Updated:2008/12/25 10:26

Tags:CDMA | IP | EV-DO | GSM | WIMAX | 3G | broadband

Capping its worldwide winning streak, China-based telecom vendor ZTE’s U.S. subsidiary, ZTE USA Inc., has been selected as the key supplier of CDMA infrastructure and devices by U.S.-based Smart PCS when it launches its service.

An unlimited no contract pre-paid carrier, Smart PCS said in a statement that it needed a vendor that offers mature, state-of-the-art equipment and devices with affordable price points.
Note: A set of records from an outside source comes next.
Relaxed structures: Mg2ZnP2

In Mg2ZnP2, every Zn atom was replaced by Be, Cd or Hg. Each began in the structure of Mg2ZnP2, and the atoms and the lattice relaxed within its symmetry.

Mg2ZnP2 (P3m1), relaxed in r2SCAN (VASP):
{"group": "P3m1", "cell": {"a": 4.01, "c": 6.543}, "sites": [["Mg", "1b", "1/3", "2/3", 0.9998], ["Mg", "1c", "2/3", "1/3", 0.3592], ["P", "1a", 0, 0, 0.1336], ["P", "1b", "1/3", "2/3", 0.6095], ["Zn", "1a", 0, 0, 0.7272]]}

Mg2BeP2 (P3m1), unstable to distortion according to a learned potential, relaxed in PBEsol (Quantum ESPRESSO) (doubtful: two programs disagree under PBEsol):
{"group": "P3m1", "cell": {"a": 3.826, "c": 6.885}, "sites": [["Be", "1a", 0, 0, 0.6064], ["Mg", "1b", "1/3", "2/3", 0.0161], ["Mg", "1c", "2/3", "1/3", 0.369], ["P", "1a", 0, 0, 0.1916], ["P", "1b", "1/3", "2/3", 0.6462]]}

Mg2HgP2 (P3m1), relaxed in PBEsol (Quantum ESPRESSO):
{"group": "P3m1", "cell": {"a": 4.132, "c": 6.639}, "sites": [["Hg", "1a", 0, 0, 0.7373], ["Mg", "1b", "1/3", "2/3", 0.0028], ["Mg", "1c", "2/3", "1/3", 0.3606], ["P", "1a", 0, 0, 0.1451], ["P", "1b", "1/3", "2/3", 0.5836]]}

Mg2CdP2 (P3m1), held on the lattice of Mg2ZnP2, relaxed in r2SCAN (VASP):
{"group": "P3m1", "cell": {"a": 4.01, "c": 6.543}, "sites": [["Cd", "1a", 0, 0, 0.735], ["Mg", "1b", "1/3", "2/3", 0.0062], ["Mg", "1c", "2/3", "1/3", 0.3628], ["P", "1a", 0, 0, 0.1416], ["P", "1b", "1/3", "2/3", 0.5837]]}

Mg2CdP2 (P3m1), held on the lattice of Mg2ZnP2, relaxed in PBEsol (Quantum ESPRESSO):
{"group": "P3m1", "cell": {"a": 3.998, "c": 6.493}, "sites": [["Cd", "1a", 0, 0, 0.7353], ["Mg", "1b", "1/3", "2/3", 0.0052], ["Mg", "1c", "2/3", "1/3", 0.3626], ["P", "1a", 0, 0, 0.1446], ["P", "1b", "1/3", "2/3", 0.5817]]}

Relaxed structures: Sn

Biaxial strain was applied to pure Sn in the (001) plane. Positive strain is tensile. The atoms and the rest of the lattice relaxed, so that the only stress is the imposed one.

Sn (Fd-3m), -1% biaxial strain in the (001) plane, relaxed in PBE (SIESTA):
{"group": "I4_1/amd", "origin": 2, "cell": {"a": 4.677, "c": 6.746}, "sites": [["Sn", "4a", 0, 0.25, 0.875]]}

Sn (Fd-3m), -0.5% biaxial strain in the (001) plane, relaxed in r2SCAN (VASP):
{"group": "I4_1/amd", "origin": 2, "cell": {"a": 4.621, "c": 6.599}, "sites": [["Sn", "4a", 0, 0.25, 0.875]]}

Sn (Fd-3m), -0.5% biaxial strain in the (001) plane, relaxed in PBE (SIESTA):
{"group": "I4_1/amd", "origin": 2, "cell": {"a": 4.701, "c": 6.714}, "sites": [["Sn", "4a", 0, 0.25, 0.875]]}

Sn (Fd-3m), +0.5% biaxial strain in the (001) plane, relaxed in r2SCAN (VASP):
{"group": "I4_1/amd", "origin": 2, "cell": {"a": 4.667, "c": 6.537}, "sites": [["Sn", "4a", 0, 0.25, 0.875]]}

Sn (Fd-3m), +0.5% biaxial strain in the (001) plane, relaxed in PBE (SIESTA):
{"group": "I4_1/amd", "origin": 2, "cell": {"a": 4.748, "c": 6.648}, "sites": [["Sn", "4a", 0, 0.25, 0.875]]}

Sn (Fd-3m), +1% biaxial strain in the (001) plane, relaxed in r2SCAN (VASP):
{"group": "I4_1/amd", "origin": 2, "cell": {"a": 4.691, "c": 6.506}, "sites": [["Sn", "4a", 0, 0.25, 0.875]]}

Sn (Fd-3m), +1% biaxial strain in the (001) plane, relaxed in PBE (SIESTA):
{"group": "I4_1/amd", "origin": 2, "cell": {"a": 4.772, "c": 6.615}, "sites": [["Sn", "4a", 0, 0.25, 0.875]]}

Sn (Fd-3m), +1% biaxial strain in the (001) plane, other dimensions held, relaxed in r2SCAN (VASP):
{"group": "I4_1/amd", "origin": 2, "cell": {"a": 4.691, "c": 6.568}, "sites": [["Sn", "4a", 0, 0.25, 0.875]]}

Sn (Fd-3m), +1% biaxial strain in the (001) plane, other dimensions held, relaxed in PBE (SIESTA):
{"group": "I4_1/amd", "origin": 2, "cell": {"a": 4.772, "c": 6.682}, "sites": [["Sn", "4a", 0, 0.25, 0.875]]}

It added that the new network will use an all-IP CDMA 2000 EV-DO switching equipment and base stations initially covering the Georgia and Tennessee regions with a growth path for expansion elsewhere in the U.S. Besides power consumption efficiency, the all-IP equipment allows Smart PCS to upgrade to next generation network without having to invest in a new base station.

“The network equipment has the scalability to support ongoing subscriber base growth as well as future technology upgrades and new market expansion,” said Smart PCS’s president and CEO, Anthony E Ortolani.

Broadening its reach
In addition to a series of domestic orders totalling hundreds of million dollars with locally restructured telcos, ZTE’s other recent successes include multi-million dollar wins with carriers in Ethiopia, India, Libya and Pakistan. These include a US$400 million agreement with Ethiopian Telecommunication Corporation, a US$400 million contract with India’s Aircel telco, a US$58 million contract with Libyana, Libya’s second largest state-owned telco, and a US$100 million deal for GSM network with CMPak telco in Pakistan.
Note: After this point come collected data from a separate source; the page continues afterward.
Relaxed structures: Ga2AlBN4

In Ga2AlBN4 at 8 GPa, every Ga atom was replaced by Sc, Y or In. Each began in the structure of Ga2AlBN4, and the atoms and the lattice relaxed at 8 GPa within its symmetry.

Sc2AlBN4 (P3m1), at 8 GPa, relaxed in PBEsol (Quantum ESPRESSO):
{"group": "P3m1", "cell": {"a": 3.162, "c": 9.969}, "sites": [["Al", "1b", "1/3", "2/3", 0.998], ["B", "1b", "1/3", "2/3", 0.5149], ["N", "1b", "1/3", "2/3", 0.1834], ["N", "1b", "1/3", "2/3", 0.66], ["N", "1c", "2/3", "1/3", 0.471], ["N", "1c", "2/3", "1/3", 0.9405], ["Sc", "1c", "2/3", "1/3", 0.2614], ["Sc", "1c", "2/3", "1/3", 0.7307]]}

Y2AlBN4 (P3m1), at 8 GPa, relaxed in PBEsol (Quantum ESPRESSO):
{"group": "P3m1", "cell": {"a": 3.302, "c": 10.499}, "sites": [["Al", "1b", "1/3", "2/3", 0.0008], ["B", "1b", "1/3", "2/3", 0.5151], ["N", "1b", "1/3", "2/3", 0.1749], ["N", "1b", "1/3", "2/3", 0.6509], ["N", "1c", "2/3", "1/3", 0.4753], ["N", "1c", "2/3", "1/3", 0.9484], ["Y", "1c", "2/3", "1/3", 0.262], ["Y", "1c", "2/3", "1/3", 0.7326]]}

In2AlBN4 (P3m1), at 8 GPa, relaxed in PBEsol (Quantum ESPRESSO):
{"group": "P3m1", "cell": {"a": 3.13, "c": 10.544}, "sites": [["Al", "1b", "1/3", "2/3", 0.0013], ["B", "1b", "1/3", "2/3", 0.5138], ["In", "1c", "2/3", "1/3", 0.2669], ["In", "1c", "2/3", "1/3", 0.7436], ["N", "1b", "1/3", "2/3", 0.1731], ["N", "1b", "1/3", "2/3", 0.6524], ["N", "1c", "2/3", "1/3", 0.4666], ["N", "1c", "2/3", "1/3", 0.9424]]}
Relaxed structures: Mg4Ga2N

In Mg4Ga2N, every Mg atom was replaced by Cu or Zn. Each began in the structure of Mg4Ga2N, and the atoms and the lattice relaxed within its symmetry.

Mg4Ga2N (I41/amd), relaxed in PBEsol (Quantum ESPRESSO):
{"group": "I4_1/amd", "origin": 2, "cell": {"a": 4.228, "c": 25.208}, "sites": [["Ga", "8e", 0, 0.25, 0.2845], ["Mg", "8e", 0, 0.25, 0.1225], ["Mg", "8e", 0, 0.25, 0.7914], ["N", "4a", 0, 0.25, 0.875]]}

Cu4Ga2N (I41/amd), relaxed in PBEsol (Quantum ESPRESSO):
{"group": "I4_1/amd", "origin": 2, "cell": {"a": 3.676, "c": 25.85}, "sites": [["Cu", "8e", 0, 0.25, 0.1456], ["Cu", "8e", 0, 0.25, 0.7846], ["Ga", "8e", 0, 0.25, 0.2885], ["N", "4a", 0, 0.25, 0.875]]}

Zn4Ga2N (I41/amd), unstable to distortion according to a learned potential, relaxed in PBEsol (Quantum ESPRESSO):
{"group": "I4_1/amd", "origin": 2, "cell": {"a": 4.16, "c": 23.063}, "sites": [["Ga", "8e", 0, 0.25, 0.2888], ["N", "4a", 0, 0.25, 0.875], ["Zn", "8e", 0, 0.25, 0.1343], ["Zn", "8e", 0, 0.25, 0.7829]]}

Zn4Ga2N (I41/amd), held on the lattice of Mg4Ga2N, relaxed in r2SCAN (VASP):
{"group": "I4_1/amd", "origin": 2, "cell": {"a": 4.22, "c": 25.237}, "sites": [["Ga", "8e", 0, 0.25, 0.2848], ["N", "4a", 0, 0.25, 0.875], ["Zn", "8e", 0, 0.25, 0.1063], ["Zn", "8e", 0, 0.25, 0.7873]]}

ZTE’s success, however, should be seen not only in terms of its wide product scope or price competitiveness but also its technology capabilities. In the WiMAX arena, for example, ZTE has deployed more than 30 such networks worldwide as of August 2008 and its employees are actively involved in many international bodies developing emerging telecom standards.

Making up for a case of "you name it, we have it," ZTE has manufacturing interests in fixed, mobile, data and optical networks as well as intelligent networks and next generation networks, and mobile handsets. It has also demonstrated its ability to ramp up capacity to meet market needs. For example, the company produces more than 50 types of mobile devices annually for GSM, CDMA, W-CDMA, TD-SCDMA systems to customers in over 100 countries. From 15 million units shipped in 2006, it is on track to produce 50 million handsets and six million 3G USB modems for notebook PCs by end 2008.
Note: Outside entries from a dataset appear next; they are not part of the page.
Relaxed structures: Cd3Zn2Te5

In Cd3Zn2Te5, every Cd atom was replaced by Mg, Hg or Pb. Each began in the structure of Cd3Zn2Te5, and the atoms and the lattice relaxed within its symmetry.

Cd3Zn2Te5 (Cm), relaxed in PBEsol (VASP):
{"group": "Cm", "cell": {"a": 14.836, "b": 4.458, "c": 10.95, "beta": 119.4}, "sites": [["Cd", "2a", 0.0011, 0, 0.9942], ["Cd", "2a", 0.1012, 0.5, 0.4005], ["Cd", "2a", 0.1999, 0, 0.8075], ["Te", "2a", 0.0912, 0.5, 0.6498], ["Te", "2a", 0.2116, 0, 0.0712], ["Te", "2a", 0.3065, 0.5, 0.4519], ["Te", "2a", 0.3971, 0, 0.8315], ["Te", "2a", 0.4914, 0.5, 0.2437], ["Zn", "2a", 0.3029, 0.5, 0.2086], ["Zn", "2a", 0.397, 0, 0.5912]]}

Mg3Zn2Te5 (Cm), relaxed in PBEsol (VASP):
{"group": "Cm", "cell": {"a": 14.793, "b": 4.427, "c": 10.913, "beta": 119.39}, "sites": [["Mg", "2a", 0.0007, 0, 0.9948], ["Mg", "2a", 0.1001, 0.5, 0.4005], ["Mg", "2a", 0.2001, 0, 0.8065], ["Te", "2a", 0.0929, 0.5, 0.6502], ["Te", "2a", 0.2098, 0, 0.0683], ["Te", "2a", 0.3052, 0.5, 0.4513], ["Te", "2a", 0.3973, 0, 0.8337], ["Te", "2a", 0.4929, 0.5, 0.2442], ["Zn", "2a", 0.3032, 0.5, 0.2083], ["Zn", "2a", 0.3979, 0, 0.5921]]}

Hg3Zn2Te5 (Cm), relaxed in PBEsol (VASP):
{"group": "Cm", "cell": {"a": 14.84, "b": 4.474, "c": 10.97, "beta": 119.37}, "sites": [["Hg", "2a", 0.3002, 0.5, 0.1918], ["Hg", "2a", 0.3989, 0, 0.5994], ["Hg", "2a", 0.4986, 0.5, 0.0064], ["Te", "2a", 0.0088, 0, 0.7568], ["Te", "2a", 0.1029, 0.5, 0.1691], ["Te", "2a", 0.1933, 0, 0.548], ["Te", "2a", 0.2874, 0.5, 0.9278], ["Te", "2a", 0.4093, 0, 0.3501], ["Zn", "2a", 0.1036, 0.5, 0.4093], ["Zn", "2a", 0.1971, 0, 0.7913]]}

Mg3Zn2Te5 (Cm), held on the lattice of Cd3Zn2Te5, relaxed in PBEsol (VASP):
{"group": "Cm", "cell": {"a": 14.836, "b": 4.458, "c": 10.95, "beta": 119.4}, "sites": [["Mg", "2a", 0.3002, 0.5, 0.1939], ["Mg", "2a", 0.4002, 0, 0.5998], ["Mg", "2a", 0.4994, 0.5, 0.0054], ["Te", "2a", 0.007, 0, 0.7556], ["Te", "2a", 0.1025, 0.5, 0.1661], ["Te", "2a", 0.1946, 0, 0.5484], ["Te", "2a", 0.29, 0.5, 0.9315], ["Te", "2a", 0.4071, 0, 0.3497], ["Zn", "2a", 0.1022, 0.5, 0.4078], ["Zn", "2a", 0.1969, 0, 0.7917]]}
Relaxed crystal structures

YFe5Al7 (Imm2), relaxed in r2SCAN:
{"group": "Imm2", "cell": {"a": 4.982, "b": 8.695, "c": 8.697}, "sites": [["Y", "2a", 0, 0, 0], ["Fe", "2b", 0, 0.5, 0.2679], ["Fe", "8e", 0.2501, 0.2498, 0.7556], ["Al", "2a", 0, 0, 0.3452], ["Al", "2a", 0, 0, 0.6647], ["Al", "2b", 0, 0.5, 0.7311], ["Al", "4d", 0, 0.2885, 0.5005], ["Al", "4d", 0, 0.3438, 0.0108]]}

NbFeAl (Cmcm), relaxed in r2SCAN:
{"group": "Cmcm", "cell": {"a": 4.902, "b": 8.651, "c": 8.217}, "sites": [["Nb", "8f", 0, 0.3334, 0.062], ["Al", "4a", 0, 0, 0], ["Al", "4c", 0, 0.8217, 0.25], ["Fe", "8g", 0.2453, 0.579, 0.25]]}

NbFeAl (Cmcm), relaxed in BEEF-vdW:
{"group": "Cmcm", "cell": {"a": 4.924, "b": 8.648, "c": 8.187}, "sites": [["Nb", "8f", 0, 0.3344, 0.0618], ["Al", "4a", 0, 0, 0], ["Al", "4c", 0, 0.8213, 0.25], ["Fe", "8g", 0.2462, 0.5792, 0.25]]}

Based in Shenzhen, China, ZTE has extensive investments in production and R&D facilities not only in China but also across several countries including the USA, France, India and Pakistan. It owes its success partly to a strategy to transfer technology and locate manufacturing plants to new markets which led to the decision in September 2008 to set up a US$5.2 million factory in Ethiopia, the country’s first mobile phone assembly plant.

As with any international operations, ZTE has had its share of problems. A large landline broadband contract with the Philippines was cancelled earlier this year over an alleged corruption scandal which the company denied. In October 2008, Telenor announced it was banning ZTE from tenders for up to six months for breach of ethics which was attributed to an employee of ZTE.

Among others, a report by international research firm IDC cites ZTE as the fastest growing telecom equipment and solutions provider. ZTE aspires to achieve US$10 billion turnover by end 2008 and it commits 10 percent of its annual volume to R&D. Apart from having one third of its workforce in R&D, the priority it places in breaking new technology frontiers is underscored in an October announcement of a new US$880 million R&D center in Xian, China.